### What the exercise asks
In the passage on DTW distance and the warping path, what value is assigned to Ndec in the code?
-- Excerpted passage follows --
Of course this is only interesting if you are interested not only in the DTW distance, but also want to know about the warping path. Meanwhile the DTW distance could be directly taken from the global cost matrix from previous calculations (by selecting the value of the last row and last but k column, k is the number of reduced observations of \(C\)), we cannot update or modify the previous warping path but need to calculate it again from scratch. This is required, since adding or neglecting observations causes an updated alignment of the two updated time series, and in general the new alignment could be completely different from the original.
set.seed(1150)
Q <- cos(1:100)
C <- cumsum(rnorm(80))
Ndec <- 4
# the ordinary calculation
result_base <- IncDTW::dtw(Q=Q, C=C)
gcm0 <- result_base$gcm
To update the DTW distance by decreasing x for some observations (say 4), again we recycle as much from previous results as possible to keep calculation time low:
# the ordinary calculation without the last 4 observations
result_decr1 <- IncDTW::dtw(Q=Q, C=C[1:(length(C) - Ndec)],
return_wp = TRUE)
gcm1 <- result_decr1$gcm
# the decremental step: reduce C for 4 observation
result_decr2 <- IncDTW::dec_dm(result_base$dm, Ndec = Ndec)
# compare the results: ii, jj, wp and the gcm of
# result_decr1 (conventional) and result_decr2 (recycling previous results)
comparison_0 <- c(
identical(result_decr1$ii, result_decr2$ii),
identical(result_decr1$jj, result_decr2$jj),
identical(result_decr1$wp, result_decr2$wp))
comparison_0
## [1] TRUE TRUE TRUE
-- Excerpted passage concluded --
-- Data extracts follows --
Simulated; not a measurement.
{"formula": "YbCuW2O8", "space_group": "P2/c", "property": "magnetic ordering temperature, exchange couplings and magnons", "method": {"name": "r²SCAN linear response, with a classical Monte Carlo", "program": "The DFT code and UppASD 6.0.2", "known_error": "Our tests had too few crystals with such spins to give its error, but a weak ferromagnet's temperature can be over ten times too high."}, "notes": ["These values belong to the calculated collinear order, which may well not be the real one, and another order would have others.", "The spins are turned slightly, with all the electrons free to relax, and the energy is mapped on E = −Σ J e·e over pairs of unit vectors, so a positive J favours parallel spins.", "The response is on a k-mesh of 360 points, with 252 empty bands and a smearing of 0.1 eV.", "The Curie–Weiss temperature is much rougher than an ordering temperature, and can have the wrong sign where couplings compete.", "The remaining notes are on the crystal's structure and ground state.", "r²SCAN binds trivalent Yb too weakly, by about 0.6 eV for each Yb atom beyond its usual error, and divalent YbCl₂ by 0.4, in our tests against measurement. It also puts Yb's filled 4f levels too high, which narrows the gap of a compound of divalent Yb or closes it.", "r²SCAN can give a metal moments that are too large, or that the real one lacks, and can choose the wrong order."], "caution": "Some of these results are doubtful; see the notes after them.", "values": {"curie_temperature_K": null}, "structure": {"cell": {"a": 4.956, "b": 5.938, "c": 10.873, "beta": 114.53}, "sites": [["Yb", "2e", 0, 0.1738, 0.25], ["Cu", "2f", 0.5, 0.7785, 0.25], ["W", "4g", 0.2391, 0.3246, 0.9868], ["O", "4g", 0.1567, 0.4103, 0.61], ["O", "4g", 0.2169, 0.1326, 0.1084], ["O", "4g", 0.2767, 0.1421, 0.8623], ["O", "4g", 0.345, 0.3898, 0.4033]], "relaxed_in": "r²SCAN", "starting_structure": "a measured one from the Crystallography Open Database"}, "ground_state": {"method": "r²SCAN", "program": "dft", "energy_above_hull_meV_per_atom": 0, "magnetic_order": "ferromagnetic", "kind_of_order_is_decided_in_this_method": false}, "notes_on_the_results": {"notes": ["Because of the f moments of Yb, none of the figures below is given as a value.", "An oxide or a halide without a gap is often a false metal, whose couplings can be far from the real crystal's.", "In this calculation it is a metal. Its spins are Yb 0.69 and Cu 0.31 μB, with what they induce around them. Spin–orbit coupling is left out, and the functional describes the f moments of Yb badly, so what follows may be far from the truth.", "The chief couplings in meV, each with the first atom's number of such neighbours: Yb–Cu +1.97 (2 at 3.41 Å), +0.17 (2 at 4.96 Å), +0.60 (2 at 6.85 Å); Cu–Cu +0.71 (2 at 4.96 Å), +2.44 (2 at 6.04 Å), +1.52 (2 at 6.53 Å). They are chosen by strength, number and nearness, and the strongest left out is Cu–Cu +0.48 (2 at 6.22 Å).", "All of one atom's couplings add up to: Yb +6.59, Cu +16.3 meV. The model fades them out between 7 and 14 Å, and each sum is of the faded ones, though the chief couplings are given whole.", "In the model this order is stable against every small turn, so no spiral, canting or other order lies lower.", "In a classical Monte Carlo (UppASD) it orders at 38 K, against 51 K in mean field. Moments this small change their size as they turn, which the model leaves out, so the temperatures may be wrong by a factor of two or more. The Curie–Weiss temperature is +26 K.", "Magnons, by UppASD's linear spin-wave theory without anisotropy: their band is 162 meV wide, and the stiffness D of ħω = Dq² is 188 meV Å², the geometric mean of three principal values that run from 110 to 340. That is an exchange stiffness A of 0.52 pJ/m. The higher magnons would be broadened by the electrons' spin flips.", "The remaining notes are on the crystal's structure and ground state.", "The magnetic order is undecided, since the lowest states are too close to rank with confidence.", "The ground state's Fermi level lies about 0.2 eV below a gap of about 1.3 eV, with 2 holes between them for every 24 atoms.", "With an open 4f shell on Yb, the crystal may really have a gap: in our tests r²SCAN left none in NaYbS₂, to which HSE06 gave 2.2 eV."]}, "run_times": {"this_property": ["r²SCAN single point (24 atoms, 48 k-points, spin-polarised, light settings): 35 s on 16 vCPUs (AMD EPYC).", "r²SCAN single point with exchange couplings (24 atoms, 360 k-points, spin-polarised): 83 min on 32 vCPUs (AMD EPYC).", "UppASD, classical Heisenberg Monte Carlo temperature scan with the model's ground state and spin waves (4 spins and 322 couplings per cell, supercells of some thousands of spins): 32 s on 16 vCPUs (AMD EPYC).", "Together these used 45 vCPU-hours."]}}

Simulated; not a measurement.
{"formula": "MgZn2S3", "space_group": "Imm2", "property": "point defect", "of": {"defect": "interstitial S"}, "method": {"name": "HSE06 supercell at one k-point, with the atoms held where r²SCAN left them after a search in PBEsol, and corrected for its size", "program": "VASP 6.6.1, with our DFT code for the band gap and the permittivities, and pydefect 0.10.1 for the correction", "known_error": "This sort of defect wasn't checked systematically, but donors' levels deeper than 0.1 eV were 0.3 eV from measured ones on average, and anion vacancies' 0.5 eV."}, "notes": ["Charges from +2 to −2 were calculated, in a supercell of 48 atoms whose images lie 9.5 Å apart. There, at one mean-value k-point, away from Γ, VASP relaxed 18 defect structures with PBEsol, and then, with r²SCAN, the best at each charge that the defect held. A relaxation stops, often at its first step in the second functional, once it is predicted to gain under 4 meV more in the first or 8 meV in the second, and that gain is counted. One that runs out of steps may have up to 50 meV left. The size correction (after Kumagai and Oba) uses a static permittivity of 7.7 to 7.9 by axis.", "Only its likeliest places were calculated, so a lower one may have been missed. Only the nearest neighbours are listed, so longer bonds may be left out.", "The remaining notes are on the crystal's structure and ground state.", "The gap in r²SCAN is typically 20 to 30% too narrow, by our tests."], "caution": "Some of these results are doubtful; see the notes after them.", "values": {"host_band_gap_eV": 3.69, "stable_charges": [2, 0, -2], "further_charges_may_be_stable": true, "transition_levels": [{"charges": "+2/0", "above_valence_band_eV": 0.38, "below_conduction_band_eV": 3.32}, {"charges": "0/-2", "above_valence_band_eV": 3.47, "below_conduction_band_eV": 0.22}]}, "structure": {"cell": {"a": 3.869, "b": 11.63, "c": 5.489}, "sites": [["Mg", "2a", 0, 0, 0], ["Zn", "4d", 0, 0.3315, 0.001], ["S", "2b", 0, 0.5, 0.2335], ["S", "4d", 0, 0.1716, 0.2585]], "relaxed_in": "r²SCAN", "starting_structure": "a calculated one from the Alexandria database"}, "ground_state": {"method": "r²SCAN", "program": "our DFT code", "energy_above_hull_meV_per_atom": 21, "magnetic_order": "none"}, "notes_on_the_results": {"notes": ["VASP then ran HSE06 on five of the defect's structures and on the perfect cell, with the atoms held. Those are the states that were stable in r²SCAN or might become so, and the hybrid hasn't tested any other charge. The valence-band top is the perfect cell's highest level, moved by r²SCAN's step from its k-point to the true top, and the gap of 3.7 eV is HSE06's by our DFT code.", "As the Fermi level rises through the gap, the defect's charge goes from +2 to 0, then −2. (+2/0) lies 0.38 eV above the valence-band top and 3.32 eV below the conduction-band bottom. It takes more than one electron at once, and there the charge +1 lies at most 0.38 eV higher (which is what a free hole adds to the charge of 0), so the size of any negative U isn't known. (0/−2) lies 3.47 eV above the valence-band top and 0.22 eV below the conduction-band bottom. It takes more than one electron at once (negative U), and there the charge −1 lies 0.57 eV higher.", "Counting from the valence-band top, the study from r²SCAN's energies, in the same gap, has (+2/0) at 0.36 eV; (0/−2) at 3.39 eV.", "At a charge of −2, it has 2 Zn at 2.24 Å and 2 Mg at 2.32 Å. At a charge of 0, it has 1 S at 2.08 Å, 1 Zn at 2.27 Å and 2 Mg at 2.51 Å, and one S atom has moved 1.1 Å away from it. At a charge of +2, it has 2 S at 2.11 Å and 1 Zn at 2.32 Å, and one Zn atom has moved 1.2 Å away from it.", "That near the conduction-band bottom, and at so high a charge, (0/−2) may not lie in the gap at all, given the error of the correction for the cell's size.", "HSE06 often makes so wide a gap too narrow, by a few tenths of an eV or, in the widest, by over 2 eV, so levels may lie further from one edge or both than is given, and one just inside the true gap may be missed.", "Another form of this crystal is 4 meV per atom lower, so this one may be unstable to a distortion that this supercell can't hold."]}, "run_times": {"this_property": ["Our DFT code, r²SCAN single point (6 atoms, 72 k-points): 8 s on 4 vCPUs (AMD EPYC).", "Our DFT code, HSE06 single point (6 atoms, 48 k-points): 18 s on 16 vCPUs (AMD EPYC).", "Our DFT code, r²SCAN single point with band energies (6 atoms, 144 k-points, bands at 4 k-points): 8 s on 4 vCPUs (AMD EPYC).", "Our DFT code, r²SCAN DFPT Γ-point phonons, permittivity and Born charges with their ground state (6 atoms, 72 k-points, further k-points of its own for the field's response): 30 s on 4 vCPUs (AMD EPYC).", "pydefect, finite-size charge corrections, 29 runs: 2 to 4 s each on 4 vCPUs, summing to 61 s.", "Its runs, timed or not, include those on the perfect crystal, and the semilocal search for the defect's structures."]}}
-- Data extracts concluded --
-- Data extracts follows --
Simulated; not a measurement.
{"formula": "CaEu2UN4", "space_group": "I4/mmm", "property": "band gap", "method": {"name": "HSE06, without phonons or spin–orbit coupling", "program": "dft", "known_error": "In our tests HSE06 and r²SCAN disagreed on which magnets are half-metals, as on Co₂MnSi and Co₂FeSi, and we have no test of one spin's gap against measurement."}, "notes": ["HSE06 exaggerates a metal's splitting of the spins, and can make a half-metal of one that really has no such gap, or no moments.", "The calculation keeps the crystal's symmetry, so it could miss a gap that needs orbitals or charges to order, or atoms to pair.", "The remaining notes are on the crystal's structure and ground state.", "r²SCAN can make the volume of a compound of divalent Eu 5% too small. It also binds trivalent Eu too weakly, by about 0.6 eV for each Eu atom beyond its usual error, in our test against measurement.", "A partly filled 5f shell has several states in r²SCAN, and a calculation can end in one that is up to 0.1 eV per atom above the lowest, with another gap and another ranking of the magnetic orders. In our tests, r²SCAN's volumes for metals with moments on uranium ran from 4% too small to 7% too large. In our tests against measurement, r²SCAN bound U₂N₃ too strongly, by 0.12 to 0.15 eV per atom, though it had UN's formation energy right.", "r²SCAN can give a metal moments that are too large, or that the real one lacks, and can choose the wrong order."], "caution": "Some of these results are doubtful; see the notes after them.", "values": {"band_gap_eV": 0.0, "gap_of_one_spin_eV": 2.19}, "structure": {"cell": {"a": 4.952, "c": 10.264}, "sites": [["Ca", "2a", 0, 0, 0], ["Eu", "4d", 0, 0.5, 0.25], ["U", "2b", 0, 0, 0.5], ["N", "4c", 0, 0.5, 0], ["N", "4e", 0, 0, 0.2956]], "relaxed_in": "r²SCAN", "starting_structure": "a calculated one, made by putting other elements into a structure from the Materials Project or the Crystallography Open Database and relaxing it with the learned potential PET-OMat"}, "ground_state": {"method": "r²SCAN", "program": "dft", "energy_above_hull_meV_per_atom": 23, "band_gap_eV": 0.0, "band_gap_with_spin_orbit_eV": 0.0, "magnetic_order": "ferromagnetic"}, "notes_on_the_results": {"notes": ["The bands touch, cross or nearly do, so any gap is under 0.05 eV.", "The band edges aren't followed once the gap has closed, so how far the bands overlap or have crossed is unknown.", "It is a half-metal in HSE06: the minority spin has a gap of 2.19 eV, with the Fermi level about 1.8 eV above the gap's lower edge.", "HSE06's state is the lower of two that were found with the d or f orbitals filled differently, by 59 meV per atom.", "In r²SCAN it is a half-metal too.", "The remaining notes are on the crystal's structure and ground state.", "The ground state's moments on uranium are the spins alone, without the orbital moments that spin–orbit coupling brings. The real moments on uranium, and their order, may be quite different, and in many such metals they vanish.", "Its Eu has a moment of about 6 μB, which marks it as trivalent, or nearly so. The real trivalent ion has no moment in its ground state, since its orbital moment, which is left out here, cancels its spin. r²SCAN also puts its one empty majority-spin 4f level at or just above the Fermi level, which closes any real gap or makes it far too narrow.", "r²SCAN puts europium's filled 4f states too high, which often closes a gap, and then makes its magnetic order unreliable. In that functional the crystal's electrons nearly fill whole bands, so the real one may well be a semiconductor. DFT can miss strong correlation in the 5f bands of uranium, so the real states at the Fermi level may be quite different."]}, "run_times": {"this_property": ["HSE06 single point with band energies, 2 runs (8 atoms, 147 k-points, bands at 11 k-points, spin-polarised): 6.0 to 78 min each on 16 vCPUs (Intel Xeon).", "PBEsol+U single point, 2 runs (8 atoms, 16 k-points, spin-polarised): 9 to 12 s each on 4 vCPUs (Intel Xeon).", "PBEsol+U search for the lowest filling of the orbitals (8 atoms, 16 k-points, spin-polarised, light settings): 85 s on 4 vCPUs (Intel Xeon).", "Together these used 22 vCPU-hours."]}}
-- Data extracts concluded --
-- Data extracts follows --
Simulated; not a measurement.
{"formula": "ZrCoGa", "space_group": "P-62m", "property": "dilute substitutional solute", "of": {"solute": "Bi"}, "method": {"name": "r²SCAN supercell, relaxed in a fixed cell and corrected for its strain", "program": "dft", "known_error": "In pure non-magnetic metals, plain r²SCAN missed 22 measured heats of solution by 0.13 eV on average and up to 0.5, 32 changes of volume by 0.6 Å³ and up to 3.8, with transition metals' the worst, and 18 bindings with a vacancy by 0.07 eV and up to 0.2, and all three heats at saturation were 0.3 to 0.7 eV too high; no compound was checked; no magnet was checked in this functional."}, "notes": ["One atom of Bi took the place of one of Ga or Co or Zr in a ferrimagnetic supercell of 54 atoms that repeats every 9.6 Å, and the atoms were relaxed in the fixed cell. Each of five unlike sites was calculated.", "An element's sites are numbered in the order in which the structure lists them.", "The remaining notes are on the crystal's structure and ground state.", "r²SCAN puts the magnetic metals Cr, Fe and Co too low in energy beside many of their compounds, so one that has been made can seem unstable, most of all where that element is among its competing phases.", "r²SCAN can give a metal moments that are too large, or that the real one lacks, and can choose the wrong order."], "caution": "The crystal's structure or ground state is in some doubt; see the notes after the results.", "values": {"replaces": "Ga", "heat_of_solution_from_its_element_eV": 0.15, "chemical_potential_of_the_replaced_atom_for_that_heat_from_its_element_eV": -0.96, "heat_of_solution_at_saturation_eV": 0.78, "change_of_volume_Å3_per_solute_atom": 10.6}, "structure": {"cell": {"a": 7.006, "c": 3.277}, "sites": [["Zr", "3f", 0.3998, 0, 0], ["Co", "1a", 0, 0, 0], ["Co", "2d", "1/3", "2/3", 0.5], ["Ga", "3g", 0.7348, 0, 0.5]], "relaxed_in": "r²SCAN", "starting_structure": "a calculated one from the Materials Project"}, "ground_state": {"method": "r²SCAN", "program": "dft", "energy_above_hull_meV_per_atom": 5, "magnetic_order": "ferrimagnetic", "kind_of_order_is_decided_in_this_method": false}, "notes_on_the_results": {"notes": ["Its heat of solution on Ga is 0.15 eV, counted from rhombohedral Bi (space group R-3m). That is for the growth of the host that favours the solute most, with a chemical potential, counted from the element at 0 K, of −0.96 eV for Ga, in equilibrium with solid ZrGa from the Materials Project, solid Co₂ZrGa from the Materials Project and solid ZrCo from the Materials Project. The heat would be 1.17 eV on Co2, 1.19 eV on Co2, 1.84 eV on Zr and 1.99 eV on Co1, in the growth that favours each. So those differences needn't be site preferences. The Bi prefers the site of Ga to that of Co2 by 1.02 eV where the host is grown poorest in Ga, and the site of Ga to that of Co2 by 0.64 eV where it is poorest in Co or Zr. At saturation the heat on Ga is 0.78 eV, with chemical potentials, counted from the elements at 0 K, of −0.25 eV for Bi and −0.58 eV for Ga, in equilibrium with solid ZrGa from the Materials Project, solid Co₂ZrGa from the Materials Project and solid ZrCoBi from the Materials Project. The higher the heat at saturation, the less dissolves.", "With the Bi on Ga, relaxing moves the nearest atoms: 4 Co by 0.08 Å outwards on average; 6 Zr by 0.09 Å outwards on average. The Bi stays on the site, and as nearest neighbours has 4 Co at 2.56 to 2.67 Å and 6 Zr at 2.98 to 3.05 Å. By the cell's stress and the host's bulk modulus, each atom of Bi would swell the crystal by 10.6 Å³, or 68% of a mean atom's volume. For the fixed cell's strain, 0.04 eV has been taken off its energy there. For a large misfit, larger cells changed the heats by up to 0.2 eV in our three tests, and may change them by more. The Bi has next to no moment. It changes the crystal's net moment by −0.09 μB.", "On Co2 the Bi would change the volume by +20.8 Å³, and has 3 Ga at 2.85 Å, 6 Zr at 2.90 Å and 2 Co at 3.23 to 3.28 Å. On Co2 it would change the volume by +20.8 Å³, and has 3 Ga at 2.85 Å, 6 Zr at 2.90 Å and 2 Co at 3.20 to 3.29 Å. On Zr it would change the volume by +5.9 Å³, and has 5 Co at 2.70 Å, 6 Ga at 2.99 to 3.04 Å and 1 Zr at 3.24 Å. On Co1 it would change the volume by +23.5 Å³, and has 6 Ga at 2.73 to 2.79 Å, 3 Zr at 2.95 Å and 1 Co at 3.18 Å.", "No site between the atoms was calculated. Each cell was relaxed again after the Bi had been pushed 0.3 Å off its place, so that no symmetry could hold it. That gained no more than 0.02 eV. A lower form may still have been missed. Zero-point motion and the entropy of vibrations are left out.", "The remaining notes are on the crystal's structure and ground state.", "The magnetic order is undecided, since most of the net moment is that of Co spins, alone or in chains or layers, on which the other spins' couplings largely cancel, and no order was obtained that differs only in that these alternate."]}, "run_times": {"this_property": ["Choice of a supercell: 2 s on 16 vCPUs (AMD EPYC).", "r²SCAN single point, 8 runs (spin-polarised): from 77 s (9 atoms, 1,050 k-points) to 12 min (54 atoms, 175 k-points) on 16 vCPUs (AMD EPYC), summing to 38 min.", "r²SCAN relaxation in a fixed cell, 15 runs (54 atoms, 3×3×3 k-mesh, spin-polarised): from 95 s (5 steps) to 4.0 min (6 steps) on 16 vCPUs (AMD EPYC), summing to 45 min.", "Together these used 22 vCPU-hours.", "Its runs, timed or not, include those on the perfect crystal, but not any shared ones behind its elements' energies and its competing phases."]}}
-- Data extracts concluded --
### Solution below
4